Bank of England/GfK Inflation Attitudes Survey - November 2015

This quarterly survey, conducted by GfK on our behalf, assesses public attitudes to inflation, opinions about the Bank and awareness of our work.
Published on 11 December 2015
GfK interviewed a quota sample of people aged 16 and over in 175 randomly selected output areas throughout the United Kingdom; 1963 people between 5 and 10 November 2015. The raw data were weighted to match the demographic profile of the UK as a whole.

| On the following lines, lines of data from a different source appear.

Relaxed structures from a DFT study of the Σ5 (210)[001] symmetric tilt grain boundary in rock-salt ZrN

They can include metastable forms and reference structures, such as a clean host or a free molecule. Learned potentials proposed many of the starting structures, and made any amorphous part.

One form of the boundary (ZrN), relaxed in r2SCAN:
{"group": "Cmce", "cell": {"a": 4.586, "b": 10.254, "c": 26.748}, "sites": [["N", "8f", 0, 0.0506, 0.5575], ["N", "8f", 0, 0.052, 0.1352], ["N", "8f", 0, 0.149, 0.0176], ["N", "8f", 0, 0.1532, 0.6716], ["N", "8f", 0, 0.1597, 0.29], ["N", "8f", 0, 0.2492, 0.4034], ["Zr", "8f", 0, 0.0421, 0.3624], ["Zr", "8f", 0, 0.0463, 0.9421], ["Zr", "8f", 0, 0.1518, 0.4805], ["Zr", "8f", 0, 0.1526, 0.8318], ["Zr", "8f", 0, 0.1632, 0.2094], ["Zr", "8f", 0, 0.246, 0.0951]]}

One form of the boundary (ZrN), relaxed in r2SCAN:
{"group": "Cmcm", "cell": {"a": 4.586, "b": 10.254, "c": 27.593}, "sites": [["N", "4c", 0, 0.0253, 0.25], ["N", "8f", 0, 0.0461, 0.6299], ["N", "8f", 0, 0.1498, 0.5178], ["N", "8f", 0, 0.2482, 0.0939], ["N", "8f", 0, 0.3481, 0.1986], ["N", "8f", 0, 0.3579, 0.6709], ["N", "8f", 0, 0.4517, 0.5548], ["Zr", "4c", 0, 0.4835, 0.75], ["Zr", "8f", 0, 0.0484, 0.0565], ["Zr", "8f", 0, 0.147, 0.1737], ["Zr", "8f", 0, 0.1569, 0.6969], ["Zr", "8f", 0, 0.2524, 0.5923], ["Zr", "8f", 0, 0.3498, 0.0178], ["Zr", "8f", 0, 0.4541, 0.1295]]}

One form of the boundary (ZrN), relaxed in r2SCAN:
{"group": "Cmce", "cell": {"a": 4.586, "b": 10.254, "c": 26.748}, "sites": [["N", "8f", 0, 0.0506, 0.0575], ["N", "8f", 0, 0.052, 0.6352], ["N", "8f", 0, 0.149, 0.5176], ["N", "8f", 0, 0.1532, 0.1716], ["N", "8f", 0, 0.1597, 0.79], ["N", "8f", 0, 0.2492, 0.9034], ["Zr", "8f", 0, 0.0421, 0.8624], ["Zr", "8f", 0, 0.0463, 0.4421], ["Zr", "8f", 0, 0.1518, 0.9805], ["Zr", "8f", 0, 0.1526, 0.3318], ["Zr", "8f", 0, 0.1632, 0.7094], ["Zr", "8f", 0, 0.246, 0.5951]]}

One form of the boundary (48 N and 48 Zr atoms), relaxed in r2SCAN:
96
Lattice="4.5859 0 0 0 10.2544 0 0 0 26.4094" pbc="T T T"
N 0 3.593 0.478
Zr 2.293 3.61 0.506
Zr 0 8.706 0.518
N 2.293 8.723 0.508
Zr 0 1.517 1.527
N 0 6.658 1.526
Zr 2.293 6.676 1.516
N 2.293 1.534 1.556
Zr 0 4.607 2.508
N 2.293 4.623 2.535
N 0 9.708 2.563
Zr 2.293 9.727 2.641
N 0 2.619 3.572
Zr 2.293 2.6 3.582
N 2.293 7.694 3.597
Zr 0 7.696 3.743
N 0 5.601 4.487
Zr 2.293 5.631 4.477
Zr 0 0.573 4.561
N 2.293 0.516 4.673
Zr 0 3.707 5.719
N 2.293 3.691 5.666
N 0 8.793 5.728
Zr 2.293 8.758 5.697
N 0 1.64 6.606
Zr 2.293 1.585 6.57
N 0 4.774 7.622
Zr 0 9.942 7.582
N 2.293 9.901 7.617
Zr 2.293 4.814 7.657
N 2.293 6.767 8.632
Zr 0 6.713 8.668
Zr 0 3.63 9.542
N 2.293 3.665 9.511
Zr 2.293 8.834 9.519
N 0 8.818 9.572
N 0 5.643 10.566
Zr 2.293 5.7 10.677
Zr 0 0.503 10.762
N 2.293 0.474 10.752
Zr 2.293 2.569 11.495
N 0 2.567 11.642
Zr 0 7.727 11.657
N 2.293 7.746 11.667
Zr 0 4.6 12.597
N 2.293 4.581 12.675
Zr 2.293 9.734 12.73
N 0 9.751 12.703
Zr 0 1.549 13.722
N 2.293 1.531 13.713
Zr 2.293 6.644 13.711
N 0 6.661 13.682
N 0 3.596 14.73
Zr 2.293 3.579 14.721
Zr 0 8.738 14.732
N 2.293 8.72 14.761
Zr 0 5.647 15.713
N 2.293 5.631 15.74
N 0 0.546 15.768
Zr 2.293 0.527 15.846
N 2.293 2.56 16.801
N 0 7.635 16.776
Zr 2.293 7.654 16.786
Zr 0 2.558 16.948
Zr 2.293 4.624 17.681
N 0 4.653 17.692
Zr 0 9.681 17.766
N 2.293 9.739 17.878
N 0 1.462 18.932
Zr 2.293 1.497 18.901
Zr 0 6.547 18.924
N 2.293 6.564 18.871
N 0 8.614 19.811
Zr 2.293 8.669 19.775
Zr 0 0.313 20.786
N 2.293 0.353 20.821
N 0 5.48 20.826
Zr 2.293 5.44 20.861
N 2.293 3.487 21.837
Zr 0 3.542 21.873
Zr 2.293 1.42 22.724
Zr 0 6.624 22.746
N 2.293 6.589 22.715
N 0 1.437 22.777
N 0 4.611 23.77
Zr 2.293 4.554 23.882
Zr 0 9.751 23.966
N 2.293 9.78 23.956
Zr 2.293 7.685 24.7
N 0 7.687 24.846
Zr 0 2.527 24.861
N 2.293 2.508 24.871
Zr 0 5.654 25.802
N 0 0.504 25.908
Zr 2.293 0.52 25.935
N 2.293 5.674 25.88

One form of the boundary (50 N and 50 Zr atoms), relaxed in r2SCAN:
100
Lattice="4.5859 0 0 0 10.2544 0 0 0 27.1434" pbc="T T T"
N 3.439 2.008 0.248
Zr 1.146 2.028 0.296
N 1.146 7.2 0.301
Zr 3.439 7.203 0.335
Zr 1.146 5.142 1.263
N 3.439 5.104 1.298
N 1.146 10.25 1.372
Zr 3.439 10.253 1.371
N 1.146 2.975 2.299
Zr 3.439 2.966 2.309
Zr 1.146 8.173 2.366
N 3.439 8.206 2.427
N 1.146 6.199 3.399
N 3.439 1.063 3.538
Zr 3.439 6.131 3.477
Zr 1.146 0.988 3.562
Zr 1.146 4.138 4.113
N 3.439 4.093 4.154
N 1.146 9.196 4.38
Zr 3.439 9.198 4.388
Zr 1.146 7.27 5.487
N 3.439 7.253 5.496
N 1.146 2.292 5.565
Zr 3.439 2.399 5.594
N 3.439 4.206 6.949
Zr 1.146 4.236 6.968
Zr 3.439 6.359 7.494
Zr 1.146 1.153 7.592
N 3.439 1.21 7.638
N 1.146 6.317 7.655
N 1.146 3.045 8.78
Zr 3.439 3.161 8.838
Zr 1.146 8.229 8.789
N 3.439 8.191 8.808
Zr 3.439 0.016 9.573
N 1.146 0.048 9.68
Zr 1.146 5.193 9.809
N 3.439 5.199 9.802
Zr 1.146 2.028 10.763
N 3.439 2.042 10.81
N 1.146 7.245 10.765
Zr 3.439 7.184 10.808
Zr 1.146 9.279 11.792
N 3.439 9.281 11.769
N 1.146 4.1 11.858
Zr 3.439 4.131 11.883
Zr 3.439 1.05 12.833
Zr 1.146 6.203 12.817
N 3.439 6.185 12.846
N 1.146 1.04 12.851
N 1.146 8.246 13.82
Zr 1.146 3.051 13.907
N 3.439 3.054 13.872
Zr 3.439 8.226 13.867
Zr 3.439 5.113 14.834
Zr 1.146 0.002 14.943
N 3.439 0.005 14.944
N 1.146 5.15 14.87
Zr 3.439 2.081 15.938
Zr 1.146 7.289 15.881
N 3.439 7.28 15.871
N 1.146 2.048 15.999
Zr 1.146 4.123 17.049
N 3.439 4.056 16.971
N 1.146 9.191 17.11
Zr 3.439 9.266 17.133
Zr 3.439 6.116 17.685
N 1.146 6.161 17.725
Zr 1.146 1.056 17.96
N 3.439 1.058 17.951
N 1.146 3.001 19.068
Zr 3.439 2.984 19.058
N 3.439 7.963 19.137
Zr 1.146 7.855 19.165
N 1.146 6.049 20.521
Zr 3.439 6.018 20.54
Zr 1.146 3.895 21.065
N 3.439 3.938 21.226
N 1.146 9.044 21.21
Zr 3.439 9.101 21.163
Zr 3.439 2.026 22.36
N 1.146 2.063 22.379
Zr 1.146 7.094 22.409
N 3.439 7.21 22.352
Zr 1.146 10.239 23.144
N 3.439 10.206 23.251
N 1.146 5.055 23.374
Zr 3.439 5.061 23.381
N 3.439 3.009 24.337
Zr 3.439 8.226 24.335
Zr 1.146 3.07 24.379
N 1.146 8.212 24.382
N 1.146 0.973 25.341
Zr 3.439 0.975 25.363
N 3.439 6.154 25.43
Zr 1.146 6.123 25.455
N 1.146 4.069 26.418
Zr 3.439 4.052 26.389
Zr 1.146 9.204 26.405
N 3.439 9.214 26.422

The boundary's supercell (72 N and 72 Zr atoms), relaxed in r2SCAN:
144
Lattice="6.8788 5.1272 0 -6.8788 5.1272 0 0 0 26.7479" pbc="T T T"
Zr -4.586 4.126 0.514
N -2.293 4.093 0.47
Zr 0 4.127 0.514
N 2.293 4.093 0.47
Zr 4.586 4.127 0.514
N 0 9.22 0.47
Zr -2.293 2.099 1.542
N 0 2.055 1.535
Zr 2.293 2.098 1.543
N -2.293 7.182 1.535
Zr 0 7.226 1.542
N 2.293 7.182 1.535
Zr -2.293 5.09 2.544
Zr 2.293 5.09 2.544
Zr 0 10.217 2.544
N -4.586 5.123 2.583
N 0 5.124 2.583
N 4.586 5.124 2.583
N -2.293 3.098 3.61
N 2.293 3.099 3.61
N 0 8.226 3.61
Zr 0 2.995 3.686
Zr -2.293 8.123 3.686
Zr 2.293 8.123 3.686
Zr -4.586 6.135 4.495
Zr 0 6.135 4.495
Zr 4.586 6.135 4.495
N 0 0.994 4.585
N -2.293 6.121 4.585
N 2.293 6.121 4.585
N -4.586 4.209 5.615
Zr -2.293 4.241 5.598
N 0 4.209 5.615
Zr 2.293 4.241 5.599
N 4.586 4.209 5.615
Zr 0 9.368 5.598
Zr -4.586 4.24 7.773
N -2.293 4.208 7.757
Zr 0 4.241 7.773
N 2.293 4.208 7.757
Zr 4.586 4.241 7.773
N 0 9.335 7.757
N -4.586 6.12 8.786
N 0 6.12 8.786
N 4.586 6.12 8.786
Zr 0 1.006 8.877
Zr -2.293 6.133 8.877
Zr 2.293 6.134 8.877
Zr -2.293 2.994 9.686
Zr 2.293 2.994 9.686
Zr -0.001 8.121 9.686
N 0 3.097 9.761
N -2.293 8.224 9.761
N 2.293 8.224 9.761
Zr -4.586 5.089 10.828
N -2.293 5.122 10.789
Zr 0 5.089 10.828
N 2.293 5.122 10.789
Zr 4.586 5.089 10.828
N 0 10.249 10.789
N -2.293 2.053 11.837
Zr 0 2.097 11.83
N 2.293 2.053 11.837
Zr -2.293 7.224 11.83
N 0 7.18 11.837
Zr 2.293 7.224 11.83
N -4.586 4.091 12.902
Zr -2.293 4.124 12.857
N 0 4.091 12.902
Zr 2.293 4.124 12.857
N 4.586 4.091 12.902
Zr 0 9.251 12.857
N 0 1.034 13.844
N -2.293 6.162 13.844
N 2.293 6.161 13.844
Zr -4.586 6.128 13.888
Zr 0 6.128 13.888
Zr 4.586 6.128 13.888
Zr 0 3.029 14.916
N -2.293 3.073 14.909
N 2.293 3.072 14.909
Zr -2.293 8.156 14.917
N 0 8.2 14.909
Zr 2.293 8.156 14.916
Zr 0 0.037 15.918
Zr -2.293 5.164 15.918
Zr 2.293 5.164 15.918
N -4.586 5.131 15.957
N 0 5.131 15.957
N 4.586 5.131 15.957
N 0 2.029 16.984
N -2.293 7.156 16.984
N 2.293 7.156 16.984
Zr -2.293 2.132 17.06
Zr 2.293 2.132 17.06
Zr 0 7.259 17.06
Zr -4.586 4.12 17.869
Zr 0 4.119 17.869
Zr 4.586 4.12 17.869
N -2.293 4.133 17.959
N 2.293 4.134 17.959
N 0 9.261 17.959
Zr 0 0.887 18.972
N -4.586 6.045 18.989
Zr -2.293 6.013 18.973
N 0 6.045 18.989
Zr 2.293 6.014 18.972
N 4.586 6.045 18.989
N 0 0.919 21.131
Zr -4.586 6.014 21.147
N -2.293 6.046 21.131
Zr 0 6.014 21.147
N 2.293 6.046 21.131
Zr 4.586 6.014 21.147
N -4.586 4.134 22.16
N 0 4.134 22.16
N 4.586 4.134 22.16
Zr -2.293 4.121 22.25
Zr 2.293 4.121 22.251
Zr 0 9.248 22.251
N -2.293 2.03 23.135
N 2.293 2.03 23.135
Zr 0.001 2.133 23.06
N 0 7.157 23.135
Zr -2.293 7.26 23.06
Zr 2.293 7.26 23.06
N 0 0.006 24.163
N -2.293 5.133 24.163
N 2.293 5.133 24.163
Zr -4.586 5.166 24.202
Zr 0 5.165 24.202
Zr 4.586 5.166 24.202
Zr -2.293 3.031 25.204
Zr 2.293 3.031 25.204
N 0 3.075 25.211
N -2.293 8.202 25.211
Zr 0 8.158 25.204
N 2.293 8.202 25.211
Zr 0 1.003 26.231
Zr -2.293 6.13 26.231
Zr 2.293 6.13 26.231
N -4.586 6.163 26.276
N 0 6.163 26.276
N 4.586 6.163 26.276

The cleaved cell (24 N and 24 Zr atoms, net moment 0.6 μB), relaxed in r2SCAN with forces of up to 0.16 eV/Å left:
48
Lattice="4.5859 0 0 -2.2929 5.1272 0 0 0 39.7479" pbc="T T F"
N 2.293 4.211 7.594
Zr 0 4.203 7.715
N 2.293 0.957 8.564
Zr 0 0.947 8.681
Zr 2.293 2.973 9.487
N 0 3.107 9.556
N 2.293 5.12 10.619
Zr 0 5.108 10.664
Zr 0 2.12 11.609
N 2.293 2.056 11.659
N 0 4.097 12.717
Zr 2.293 4.122 12.671
N 0 1.053 13.645
Zr 2.293 1.01 13.708
Zr 0 3.053 14.737
N 2.293 3.104 14.723
Zr 0 0.058 15.737
N 2.293 0.016 15.772
N 0 2.047 16.806
Zr 2.293 2.14 16.858
Zr 0 4.141 17.686
N 2.293 4.146 17.778
Zr 0 0.904 18.787
N 2.293 0.944 18.803
N 0 0.944 20.945
Zr 2.293 0.904 20.961
N 0 4.146 21.97
Zr 2.293 4.141 22.062
N 2.293 2.047 22.942
Zr 0 2.14 22.889
N 0 0.016 23.976
Zr 2.293 0.058 24.011
N 0 3.104 25.025
Zr 2.293 3.053 25.011
Zr 0 1.01 26.04
N 2.293 1.053 26.103
N 2.293 4.097 27.03
Zr 0 4.122 27.077
N 0 2.056 28.089
Zr 2.293 2.12 28.139
N 0 5.12 29.129
Zr 2.293 5.108 29.084
N 2.293 3.107 30.192
Zr 0 2.973 30.261
Zr 2.293 0.947 31.067
N 0 0.957 31.184
Zr 2.293 4.203 32.033
N 0 4.211 32.154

Highlights from the survey

  • Question 1: Asked to give the current rate of inflation, respondents gave a median answer of 2.0%, compared to 2.1% in August.
  • Question 2a: Median expectations of the rate of inflation over the coming year were 2.0%, unchanged since August.
  • Question 2b: Asked about expected inflation in the twelve months after that, respondents gave a median answer of 2.3%, unchanged since August.
  • Question 2c: Asked about expectations of inflation in the longer term, say in five years’ time, respondents gave a median answer of 2.9%, compared with 2.8% in August.
  • Question 3: By a margin of 47% to 10%, survey respondents believed that the economy would end up weaker rather than stronger if prices started to rise faster, compared with 45% to 10% in August.
  • Question 4: 51% of respondents thought the inflation target was ‘about right’, down from 54% in August, while the proportions saying the target was ‘too high’ or ‘too low’ were 21% and 7% respectively.
  • Question 5: 9% of respondents thought that interest rates had fallen over the past 12 months, compared with 10% in August, while 20% of respondents said that interest rates had risen over the past 12 months, unchanged since August.
  • Question 6: When asked about the future path of interest rates, 38% said rates might stay about the same over the next twelve months, up from 26% in August. 35% of respondents expected rates to rise over the next 12 months, down from 50% in August.
  • Question 7: Asked what would be ‘best for the economy’ – higher interest rates, lower rates or no change – 16% thought rates should ‘go up’, down from 22% in August. 14% of respondents thought that interest rates should ‘go down’, compared with 13% in August. 36% thought interest rates should ‘stay where they are’, compared to 35% in August.
  • Question 8: When asked what would be ‘best for you personally’, 18% of respondents said interest rates should ‘go up’, down from 23% in August. 21% of respondents said it would be better for them if interest rates were to ‘go down’, up from 20% in August.
  • Question 14: Respondents were asked to assess the way the Bank of England is ‘doing its job to set interest rates to control inflation’. The net satisfaction balance – the proportion satisfied minus the proportion dissatisfied – was +30%, down from +33% in August.